• [Exercise directions]:
According to the text on speeding up a NumPy computation with Numba, which processor was used for the experimental results?

Numpy Implementation
indicator_Matrix = pd.DataFrame(np.random.randint(0,2,[20000,20000]))
def operations(indicator_Matrix):
s = indicator_Matrix.to_numpy().sum(axis=1)
d = (indicator_Matrix.to_numpy().T / s).T
d = pd.DataFrame(d, index = indicator_Matrix.index, columns = indicator_Matrix.columns)
res = d[d>0].mean(axis=0)
return res.iloc[-1]
output = [operations(indicator_Matrix) for i in range(0,20000**2)]
Note that the reason I convert d to a dataframe again is because I need to obtain the column means and retain only the last column mean using .iloc[-1]. d[d>0].mean(axis=0) return column means, i.e.
2478 1.0
0 1.0
Update: I am still stuck in this problem. I wonder if using gpu packages like cudf and CuPy on my local desktop would make any difference.

Assuming the answer of #CrazyChucky is correct, one can implement a faster parallel Numba implementation. The idea is to use plain loops and care about reading data the contiguous way. Reading data contiguously is important so to make the computation cache-friendly/memory-efficient. Here is an implementation:
import numba as nb
#nb.njit(['(int_[:,:],)', '(int_[:,::1],)', '(int_[::1,:],)'], parallel=True)
def compute_fastest(matrix):
n, m = matrix.shape
sum_by_row = np.zeros(n, matrix.dtype)
is_row_major = matrix.strides[0] >= matrix.strides[1]
if is_row_major:
for i in nb.prange(n):
s = 0
for j in range(m):
s += matrix[i, j]
sum_by_row[i] = s
else:
for chunk_id in nb.prange(0, (n+63)//64):
start = chunk_id * 64
end = min(start+64, n)
for j in range(m):
for i2 in range(start, end):
sum_by_row[i2] += matrix[i2, j]
count = 0
s = 0.0
for i in range(n):
value = matrix[i, -1] / sum_by_row[i]
if value > 0:
s += value
count += 1
return s / count
# output = [compute_fastest(indicator_Matrix.to_numpy()) for i in range(0,20000**2)]
Pandas dataframes can contain both row-major and column-major arrays. Regarding the memory layout, it is better to iterate over the rows or the column. This is why there is two implementations of the sum based on is_row_major. There is also 3 Numba signatures: one for row-major contiguous arrays, one for columns-major contiguous arrays and one for non-contiguous arrays. Numba will compile the 3 function variants and automatically pick the best one at runtime. The JIT-compiler of Numba can generate a faster implementation (eg. using SIMD instructions) when the input 2D array is known to be contiguous.
Experimental Results
This computation is about 14.5 times faster than operations_simpler on my i5-9600KF processor (6 cores). It still takes a lot of time but the computation is memory-bound and nearly optimal on my machine: it is bounded by the main-memory which has to be read:
On a 2000x2000 dataframe with 32-bit integers:
- operations: 86.310 ms/iter
- operations_simpler: 5.450 ms/iter
- compute_fastest: 0.375 ms/iter
- optimal: 0.345-0.370 ms/iter
If you want to get a faster code, then you need to use more compact data types. For example, a uint8 data type is large enough to contain the values 0 and 1, and it is 4 times smaller in memory on Windows. This means the code can be up to 4 time faster in this case. The smaller the data type, the faster the program. One could even try to compact 8 columns in 1 using bit tweaks though it is generally significantly slower using Numba unless you have a lot of available cores.

• [Provided records]:
PBEsol gives a Sb_S center (site 1 of 2) in SrCa5S6 (C2/m) (1/18 substitution) a net spin magnetisation per cell of 1 μB and a maximum spin magnetic moment on a single atom of 0.399 μB.
LDA predicts that a neutral V_In center in ordered In0.25Al0.75P (P-4m2) (64-atom host supercell) has a net spin magnetisation per cell of 0.950 μB and a maximum spin magnetic moment on a single atom of 0.072 μB.
optB88-vdW gives Nb substituting for Ti in ilmenite NiTiO3 (R-3) (1 in 8) (remark: not the ground state) a net spin magnetisation per cell of 15 μB and a maximum spin magnetic moment on a single atom of 1.474 μB.
optB86b-vdW gives a neutral V_Cl center in Y3O4Cl (Cmcm) (32-atom host supercell) a net spin magnetisation per cell of 1.001 μB and a maximum spin magnetic moment on a single atom of 0.047 μB.
LDA predicts that a neutral V_H center (site 2 of 2) in tetragonal dimagnesium cobalt pentahydride (32-atom host supercell) (remark: doubtful: the moment doesn't fit the electron count, so bands are partly filled on this k-mesh) has a net spin magnetisation per cell of 0.630 μB and a maximum spin magnetic moment on a single atom of 0.154 μB.
LDA+U gives Co substituting for Li (site 1 of 3) in Li7TaO6 (R3) (1 in 14) a net spin magnetisation per cell of 2 μB and a maximum spin magnetic moment on a single atom of 1.880 μB.
r2SCAN gives a neutral V_As center (site 2 of 2) in ordered AlAs0.5Sb0.5 (P3m1) (32-atom host supercell) (remark: doubtful: the moment doesn't fit the electron count, so bands are partly filled on this k-mesh) a net spin magnetisation per cell of 0.778 μB and a maximum spin magnetic moment on a single atom of 0.086 μB.
HSE06 gives rock-salt MnN (Fm-3m) a net spin magnetisation per cell of 63.33 μB and a maximum spin magnetic moment on a single atom of 3.780 μB. Measurements on MnN (theta-MnN, tetragonally distorted NaCl type, I4/mmm) find an ordered moment of 3.3 μB (for Mn, 300 K, neutron powder diffraction).
r²SCAN+rVV10 gives a Hg_Al center in KAg2AlF6 (R-3) (1/4 substitution) a net spin magnetisation per cell of 1 μB and a maximum spin magnetic moment on a single atom of 0.167 μB.
HSE06 predicts that a Cu_Cd center (site 3 of 4) in MgCd4Zn3S8 (Cm) (12.5% Cu-doped) (remark: doubtful) has a net spin magnetisation per cell of 0.000 μB and a maximum spin magnetic moment on a single atom of 0.000 μB.
PBEsol predicts that a neutral Ga_P center in GaAl4P4As (I-4) (40-atom host supercell) has a net spin magnetisation per cell of 2 μB and a maximum spin magnetic moment on a single atom of 0.271 μB.
r2SCAN predicts that a Ti_V center in V2MoCo (Fm-3m) (1/16 substitution) (remark: doubtful) has a net spin magnetisation per cell of 7.039 μB.
r²SCAN+D3(BJ) predicts that a Cl_Se center (site 2 of 3) in InGa3TeSe3 (P3m1) (1/12 substitution) (remark: doubtful: the moment doesn't fit the electron count, so bands are partly filled on this k-mesh) has a net spin magnetisation per cell of 0.556 μB and a maximum spin magnetic moment on a single atom of 0.056 μB.
HISS predicts that a Pd_V center in Ti2VO6 (C222) (1/4 substitution) has a net spin magnetisation per cell of 1 μB and a maximum spin magnetic moment on a single atom of 0.775 μB.
r2SCAN predicts that Fe substituting for P (site 1 of 2) in CdP2 (Pna21) (1 in 16) has a net spin magnetisation per cell of 3 μB and a maximum spin magnetic moment on a single atom of 2.875 μB.
HSE06 predicts that Hf substituting for Mo in VMoO5 (P4/n) (1 in 4) (remark: doubtful: a missing or small moment may come from starting with too little spin, or none) has a net spin magnetisation per cell of 0.000 μB and a maximum spin magnetic moment on a single atom of 0.000 μB.
r2SCAN predicts that a Bi_Si center in Zn2SnSiN4 (Pmn21) (1/4 substitution) has a net spin magnetisation per cell of 0.926 μB and a maximum spin magnetic moment on a single atom of 0.180 μB.
r2SCAN predicts that a Ga_Nb center in InNbO4 (indium orthoniobate) (P2/c) (1/4 substitution) has a net spin magnetisation per cell of 2 μB and a maximum spin magnetic moment on a single atom of 0.765 μB.
PBEsol predicts that C substituting for N (next to 4 Sc and 2 Y) in Y2Sc5AlN8 (C2/m) (1 in 16) (remark: doubtful: the moment doesn't fit the electron count, so bands are partly filled on this k-mesh) has a net spin magnetisation per cell of 0.814 μB and a maximum spin magnetic moment on a single atom of 0.342 μB.
r2SCAN predicts that an Ir_Nb center in BaNb2O6 (barium metaniobate) (Pbam) (1/8 substitution) has a net spin magnetisation per cell of 2 μB and a maximum spin magnetic moment on a single atom of 0.907 μB.
MN12-SX gives a Te_As center in BaPdAsO5 (C2/c) (1/4 substitution) (remark: doubtful) a net spin magnetisation per cell of 0.000 μB and a maximum spin magnetic moment on a single atom of 0.001 μB.
PBEsol+U predicts that a Co_Cu center in CuBC4N4 (copper(I) tetracyanoborate) (P-43m) (1/4 substitution) has a net spin magnetisation per cell of 2 μB and a maximum spin magnetic moment on a single atom of 2.161 μB.
PBEsol predicts that a neutral Ga_As center (site 2 of 2) in Ga3Al3P4As2 (Cm) (36-atom host supercell) (remark: doubtful) has a net spin magnetisation per cell of 0.190 μB and a maximum spin magnetic moment on a single atom of 0.026 μB.
PBEsol gives a Fe_Ni center in La2NiPtO6 (C2/m) (1/4 substitution) (remark: not the ground state) a net spin magnetisation per cell of 10 μB and a maximum spin magnetic moment on a single atom of 3.470 μB.
AM05 predicts that a Ni_Mo center (site 2 of 2) in beta-magnesium molybdate (C2/m) (1/4 substitution) has a net spin magnetisation per cell of 4 μB and a maximum spin magnetic moment on a single atom of 1.130 μB.
PBEsol+U predicts that a neutral H interstitial in Mg3MnN3 (P-3) (42-atom cell) has a net spin magnetisation per cell of 1 μB and a maximum spin magnetic moment on a single atom of 2.597 μB.
PBEsol predicts that K substituting for V in tetragonal LaVO4 (I41/amd) (1 in 6) has a net spin magnetisation per cell of 4 μB and a maximum spin magnetic moment on a single atom of 0.755 μB.
LDA gives Hg substituting for In in InGaP2 (R-3m) (1 in 8) (remark: doubtful: the moment doesn't fit the electron count, so bands are partly filled on this k-mesh) a net spin magnetisation per cell of 0.553 μB and a maximum spin magnetic moment on a single atom of 0.043 μB.
HSE06 predicts that a Mo_Mn center in Ta2MnSe4 (P-1) (1/4 substitution) has a net spin magnetisation per cell of 5.152 μB and a maximum spin magnetic moment on a single atom of 4.353 μB.
r2SCAN predicts that a Ba_K center in beta-KP2SbSe6 (1/4 substitution) has a net spin magnetisation per cell of 1 μB and a maximum spin magnetic moment on a single atom of 0.326 μB.
r²SCAN+D3(BJ)-ATM predicts that Sc substituting for Ba (10-fold site) in Ba3SiO5 (I4/mcm) (1 in 12) has a net spin magnetisation per cell of 1 μB and a maximum spin magnetic moment on a single atom of 0.074 μB.
r²SCAN+D3(BJ) gives an As_Po center (6-fold site) in RaPo3 (P4/mbm) (1/24 substitution) (remark: doubtful: the moment doesn't fit the electron count, so bands are partly filled on this k-mesh) a net spin magnetisation per cell of 0.763 μB and a maximum spin magnetic moment on a single atom of 0.241 μB.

• [Response to this exercise]:
An i5-9600KF processor (6 cores).